I have had people ask me over the years if it is OK to question God. While I would say that making a habit of questioning God is probably not a good idea, especially if your questions are born our of doubt of God’s character, power or sovereignty. But scripture does show us that part of working through our faith is asking God questions. Habakkuk is a great example of this. The entire book describes how Habakkuk sees the situation in Judah and then wonders where God is in it all. What is truly wonderful about Habakkuk as a book is that God’s answers to the prophet’s questions are recorded for us.
Verses 1-4 find Habakkuk wondering why God seems to indifferent to everything that is happening with His people. The perversion of justice, the vicious enemy camped at their gate and God’s seeming indifference to their cry for help. In essence, Habakkuk is wondering when God was going to send a revival upon his people.
God answers this question in verses 5-11 when he explains that he is in deed at work in the nations, but not in the way Habakkuk wanted or expected. It was God directing and empowering the Babylonians, a godless and terrible people, to bring chastisement on Judah. God was in fact very concerned with the injustice, abuse of power and rampant sin in Judah, but his solution was not what Habakkuk wanted. Boice comments: “It would be like crying out to God about the state of the visible church in America and hearing that God is going to destroy it by a Communist invasion.”

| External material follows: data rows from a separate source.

First-principles data

At the r2SCAN+rVV10 level, Ba3P2 (space group I-42d) shows a formation energy of -1.26 eV per atom. In experiments on Ba3P2 (phase not stated), the formation enthalpy is -118 kcal/mol (298 K).
At the r2SCAN+rVV10 level, Tl9CmTe6 (space group I4/m) shows a formation energy of -0.56 eV per atom.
Simulation summary

DFT (LDA) run on NiAu2Zn3 in P4/mmm, (101) surface, 8.6 Å film finished: workfunction = 4.70 eV
TM run on hexagonal Sn3Rh2IrSc3 (10-10) surface in P-62m, t_film = 6.4 Å finished: workfunction = 3.97 eV
DFT-PBEsol run on TaFe in Pm-3m, (110) surface, 10.7 Å film finished: workfunction = 4.53 eV
DFT-PBEsol run on TaNb8, (100) film, about 10 Å thick, with Cr for the outermost Nb finished: workfunction = 3.84 eV
HSE12s+SOC run on tetragonal Au3Y2Ca (101) surface in P4/mmm, t_film = 10.1 Å finished: workfunction = 3.40 eV
DFT-HSE06 run on tetragonal Ga4InIr5 (101) surface in P4/mmm, t_film = 11.8 Å finished: workfunction = 4.07 eV
DFT-PBEsol run on orthorhombic CoIr3 (100) surface in Imm2, t_film = 8.1 Å finished: workfunction = 4.97 eV
r2SCAN+rVV10+SOC run on tetragonal Cu2Au (001) surface in I4_1/amd, t_film = 17.2 Å finished: workfunction = 4.94 eV
DFT (LDA) run on rhombohedral SnVTiS6 in R3, two-dimensional crystal, 1 monolayer (remark: doubtful) finished: workfunction = 6.06 eV
DFT-PBEsol run on rhombohedral Au2GeSb (11-20) surface in R-3m, t_film = 7.9 Å finished: workfunction = 4.67 eV
r2SCAN+rVV10 run on AuCu2NiSn2 in C2/m, (100) surface, 13.0 Å film finished: workfunction = 4.64 eV
DFT-PBEsol run on trigonal MoRbTeO6 (11-20) surface in P312, t_film = 5.3 Å (remark: doubtful: the cell's symmetry or starting geometry may have kept it from a lower structure) finished: workfunction = 5.31 eV
DFT-r2SCAN run on cubic PdSbF6 (001) surface in Fm-3m, t_film = 12.5 Å finished: workfunction = 6.49 eV
r2SCAN+rVV10 run on Pt8Ag in P-31m, (10-10) surface, 8.3 Å film finished: workfunction = 5.38 eV
DFT-PBEsol run on Ni2Co, thin (0001)-oriented layer, approx. thickness: 12 Å, orientation: {111} (parent cubic basis), substitution: Fe for outermost Ni finished: workfunction = 5.26 eV
DFT-r2SCAN run on trigonal GaIn2N3 (10-10) surface in P-3m1, t_film = 5.5 Å finished: workfunction = 5.21 eV
DFT-r2SCAN run on hexagonal Ni3N (11-20) surface, t_film = 9.1 Å finished: workfunction = 4.55 eV
DFT-r2SCAN run on trigonal Y3C2 (11-20) surface in P-3m1, t_film = 5.4 Å finished: workfunction = 2.59 eV
HISS+SOC run on Hf2N in Pnnm, (001) surface, 8.0 Å film finished: workfunction = 3.21 eV
DFT-HSE06 run on tetragonal Sc3Y4 (101) surface in I4/mmm, t_film = 3.4 Å finished: workfunction = 3.03 eV
r2SCAN+SOC run on cubic TaFr2Cl6 (111) surface in Fm-3m, t_film = 6.0 Å finished: workfunction = 3.17 eV
MS0 run on monoclinic Sn2Ga2In3 (100) surface in C2/m, t_film = 10.2 Å finished: workfunction = 4.00 eV
HSEsol run on cubic CuNiScMg (110) surface in F-43m, t_film = 8.8 Å finished: workfunction = 3.63 eV
DFT-r2SCAN run on VSe2, point defect I_Se in a sheet, substituted fraction x = 1/24 (remark: doubtful) finished: workfunction = 5.14 eV
DFT-r2SCAN run on monoclinic TiZrGeSi3 (100) surface in C2, t_film = 4.3 Å finished: workfunction = 4.01 eV
DFT-r2SCAN run on tetragonal Al5NiCo4 (110) surface in P4/mmm, t_film = 8.0 Å finished: workfunction = 4.89 eV
HISS run on tetragonal SnRu5Ti4 (110) surface in P4/mmm, t_film = 4.3 Å finished: workfunction = 4.54 eV
DFT-PBEsol run on hexagonal PtV3Zr2 (10-10) surface in P6_3/mmc, t_film = 4.4 Å finished: workfunction = 3.42 eV
DFT (LDA) run on orthorhombic NiMgO3 (001) surface in Pnma, t_film = 9.7 Å finished: workfunction = 6.31 eV
SG4 run on cubic Sn2NiLa6 (111) surface in Fm-3m, t_film = 17.6 Å finished: workfunction = 2.67 eV
DFT-r2SCAN run on orthorhombic MoWGe4 (010) surface in Cmmm, t_film = 8.2 Å finished: workfunction = 4.50 eV
DFT (LDA) run on tetragonal Ga2WHf2 (100) surface in P4/mbm, t_film = 10.3 Å finished: workfunction = 4.03 eV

First-principles data

Formula	Case	Theory	Remark	Thermochemical threshold energy at 0 K [eV]
gas-phase dissociative electron attachment e⁻ + TeHMe → TeH + CH3⁻	-	PBE0-D3(BJ)//ωB97X-D3(BJ)	not checked against measurements	2.28
gas-phase dissociative ionization e⁻ + C2HF3 → CF2=CH⁺ + F + 2 e⁻	parent molecule: trifluoroethylene	B2GP-PLYP-D3(BJ)//ωB97X-D3(BJ)	this method's mean absolute error is over its lab check's limit; a ground state's spin is unsure	15.25
gas-phase reaction e + CuF(OH) → OH⁺ + CuF + 2e	-	ωB97M-V//ωB97X-D3(BJ)	not checked against measurements; the double hybrid and the other functionals disagree	15.77
gas-phase dissociative electron attachment e⁻ + ZnMe(CF3) → Zn(CF3)⁻ + CH3	-	ωB97M-V//ωB97X-D3(BJ)	not checked against measurements	1.40
e + MoO2I2 → O + MoOI2+ + 2e (dissociative ionization, gas phase)	-	r2SCAN-D4//ωB97X-D3(BJ)	not checked against measurements	14.72
gas-phase ion-pair formation e⁻ + InMe(NH2)2 → InMe(NH2)⁺ + NH2⁻ + e⁻	-	CCSD(T)//ωB97X-D3(BJ)	not checked against measurements	8.72
the gas-phase dissociative electron attachment e⁻ + PCl2 → PCl⁻ + Cl	-	CCSD(T)//ωB97X-D3(BJ)	not checked against measurements	2.09
gas-phase dissociative ionization e⁻ + GaF3(py) → GaF3⁺ + pyridine + 2 e⁻	py: pyridine	r2SCAN-D4//ωB97X-D3(BJ)	not checked against measurements	15.25
the gas-phase dissociative ionization e⁻ + CoH(CO) → Co(CO)⁺ + H + 2 e⁻	-	ωB97M-V//ωB97X-D3(BJ)	not checked against measurements	9.68
the gas-phase ion-pair formation e⁻ + SnH3Me → SnH2Me⁺ + H⁻ + e⁻	-	B2GP-PLYP-D3(BJ)//ωB97X-D3(BJ)	not checked against measurements	9.71
gas-phase ion-pair formation e⁻ + HfCl2(OMe) → HfCl2⁻ + OCH3⁺ (rearranged) + e⁻	-	ωB97M-V//ωB97X-D3(BJ)	not checked against measurements	11.00
gas-phase ion-pair formation e⁻ + RuCp(CO) → Ru(CO)⁺ + Cp⁻ + e⁻	-	CCSD(T)//ωB97X-D3(BJ)	not checked against measurements; some of this molecule's thresholds have a large triples correction	9.55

This then leads Habakkuk to express his confusion: how can a holy God use a wicked nation to punish his chosen people? This question is the remainder of chapter 1 as Habakkuk first explores God’s holiness (verses 12-13), the helplessness of the people (verses 14-15) and the haughtiness of the enemy (verses 16-17).
There is a pause here as Habakkuk waits for God’s answer. This is an important little side-lesson for us in our attitude towards God. We often will ask God a question, expecting an immediate answer. But Habakkuk shows us that we must develop an attitude of patience when waiting for God. He is not our own personal valet that comes when we ring the bell. God is the cosmic King who works in his own ways and in his own time. Our attitude in prayer must reflect this.
God’s second answer to Habakkuk is a bit convoluted. Basically, His answer to Habakkuk that there is no inconsistency in God using Babylon to punish his people, because in the end Babylon’s own sins will be exposed and punished. God was not condoning or endorsing Babylon’s activities, but was instead using them for a time. After that time, Babylon itself will be brought down by God. In the end, God’s people must live by faith in him and his control of history; a control that is laid out for Habakkuk as God explains his future judgement on Babylon based on its sins (verses 6-20). Those sins are: greed, injustice, violence, seduction/perversion and idolatry.
The real lesson for us in this section comes from Habakkuk 2:4. This verses has been called the great text of the Bible. It explains the very heart of what it means to be a Christian. It is the key to understanding the Gospel and Christians life. And it is the key for remaining faithful to God in times when we don’t understand why things are happening and where God is in the midst of it. We must live by faith.
But what happens when fear gets in the way of living by faith? That is essentially the heart of Habakkuk chapter 3. There is a wonderful description of intense, bone-shattering fear in Habakkuk 3:16, a fear brought on by God’s description of Babylon’s invasion. We must all admit to feeling fear from time-to-time in life, but how to deal with that fear is the difficulty. Habakkuk’s response to fear is really key for all of us. Even in the midst of his fear, when nothing seemed to be right in life (Hab 3:17), we must rejoice in the God of our salvation, in the one who is our strength.
Boice writes: “What is it that makes this chapter (Habakkuk 3) so forceful? In my judgement it is the courageous way in which Habakkuk embraces all the calamities he can imagine and nevertheless triumphs over themin the knowledge and love of his Saviour.” (Boice; The Minor Prophets Vol. 2, Baker Books 1986, pg. 433)
- What was familiar from this passage of scripture? What was something I already knew?
- What was new from this piece of scripture? What was something that really stood out for me that I have never paid attention to before?
- Does Jesus appear in this passage of scripture?
- How does this passage apply to my life, here and now? Do I need to do anything about it?
- What prayer would I offer up to God after reading this piece of scripture?